Moreno attends every home Dynamo game and as many road games as possible.
“We try to help the team any way we can, and no matter what happens out there, we will continue to show our support for the Dynamo,” he added.
Chris Smink, a current board member of the Texian Army, admits that he was not born a soccer fan, but one game changed all that.
“One day I was walking to the library, and I saw a group of people dressed in orange heading toward Robertson Stadium,” he said. “So I followed them to the stadium and watched Brian Ching score four goals in a 5-2 win against the Colorado Rapids. I was immediately hooked.”
Smink said that being a member of the TA is more than just a hobby for him, it’s a lifestyle.

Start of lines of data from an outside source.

Computed values

[vdW-DF2] octafluorocyclobutane adsorbed on TiN(111), with a full layer of O in the places of the next N, and H on one O in three, coverage 1.08 per nm², intact (remark: not checked against measurements; an idealized termination): ΔE_ads (negative means binding) = -0.42 eV
[rev-vdW-DF2//r2SCAN+rVV10] SiMe2(NMe2)2 adsorbed on bare β-Ga2O3(010), adsorbed without dissociation, 0.73/nm² (remark: not checked against measurements; the surface is metastable, as it has a lower form; at best metastable, as a reacted form is lower in r2SCAN+rVV10): ΔE_ads (negative means binding) = -2.29 eV
[r2SCAN+rVV10] ZrCp(NMe2)3 adsorbed on α-cristobalite SiO2(101) with 4.9 single silanols per nm², adsorbed without dissociation, 0.61/nm² (remark: this method missed its lab check; at best metastable, as a reacted form is lower in r2SCAN+rVV10): ΔE_ads (negative means binding) = -1.15 eV
[rev-vdW-DF2//r2SCAN+rVV10] ZrCl4 adsorbed on fluorinated monoclinic HfO2(-111), with 18.3 F per nm², coverage 0.76 per nm², intact (remark: not checked against measurements; partly dissociated, with a bond stretched by over 18%; the surface is metastable, as it has a lower form): ΔE_ads (negative means binding) = -0.53 eV
[r2SCAN+rVV10] benzene adsorbed on amorphous Al2O3 with 7.2 OH per nm², adsorbed without dissociation, 0.90/nm² (remark: not checked against measurements; one small patch, and a learned potential made the glass; the surface is metastable, as it has a lower form): ΔE_ads (negative means binding) = -0.68 eV
[optB88-vdW//rev-vdW-DF2] MoCl4(ads) on Zn-precovered Mo(110) with an Zn areal density of 14.3 × 10^14 cm⁻², cell cross-section 1.12 nm^2 (remark: the same calculation in rev-vdW-DF2 missed its lab check on clean surfaces): binding energy to the surface (negative if bound) = -2.24 eV
[vdW-DF2] SiMe3(NEt2) adsorbed on bare RuO2(110), adsorbed without dissociation, 0.85/nm² (remark: the same calculation in r2SCAN+rVV10 missed its lab check; at best metastable, as a reacted form is lower in r2SCAN+rVV10): ΔE_ads (negative means binding) = -1.22 eV
[RPBE//rev-vdW-DF2] O2 adsorbed on Si-terminated ZrSi2(021) (axes c < a < b) (remark: the same calculation in rev-vdW-DF2 missed its lab check; some starts fell apart, so it may be short-lived): binding energy to the surface (negative if bound) = -2.22 eV, formation energy w.r.t. H2O(g) + H2(g) = 2.50 eV
[RPBE//rev-vdW-DF2] adsorbed cyclic C(CHCH3)CHCHCHCH on the NiAl(110) surface exposing both Al and Ni (remark: the same calculation in rev-vdW-DF2 missed its lab check): binding energy to the surface (negative if bound) = 0.28 eV, formation energy w.r.t. CH4(g) + H2(g) = 9.32 eV
[HSE06-D3//r2SCAN+rVV10] hexafluoroacetylacetone (enol) adsorbed on hydroxylated hexagonal La2O3(0001), with 10.0 OH per nm², adsorbed without dissociation, 0.83/nm² (remark: not checked against measurements; one of several forms of this termination; the surface is metastable, as it has a lower form; a bond of the surface opens): ΔE_ads (negative means binding) = -2.04 eV
[HSE06-D3//r2SCAN+rVV10] SiH(NMe2)3 adsorbed on bare anatase TiO2(101), adsorbed without dissociation, 0.86/nm² (remark: not checked against measurements; at best metastable, as a reacted form is lower in r2SCAN+rVV10): ΔE_ads (negative means binding) = -1.63 eV
[rev-vdW-DF2] RuCp2 adsorbed on Ru(10-15) (remark: this method missed its lab check; some starts fell apart, so it may be short-lived): binding energy to the surface (negative if bound) = -3.43 eV, formation energy relative to Ru(s), CH4(g) and H2(g) = 8.54 eV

“I wake up every morning wondering about how we, as an organization, can help the Dynamo,” he said. “We’ve got drums, flags, and voices, and regardless of the outcome of the game, those things will not go away.”
According to Smink, there are roughly 150 members of the Texian Army that stretch from coast to coast.
“No matter where the Dynamo are playing, there are members of TA there to support,” he added.
Although Saturday's game ended in a draw for the Dynamo, the Texian Army did not despair. They just packed up their drums, put away their flags, and began preparations for the next game.
“Our heart is with the Dynamo,” said Smink. “Wherever they go, we go.”
And you can be sure if the Dynamo are playing at BMO Field on November 21, the Texian Army will be there, flags in hand, ready to support them.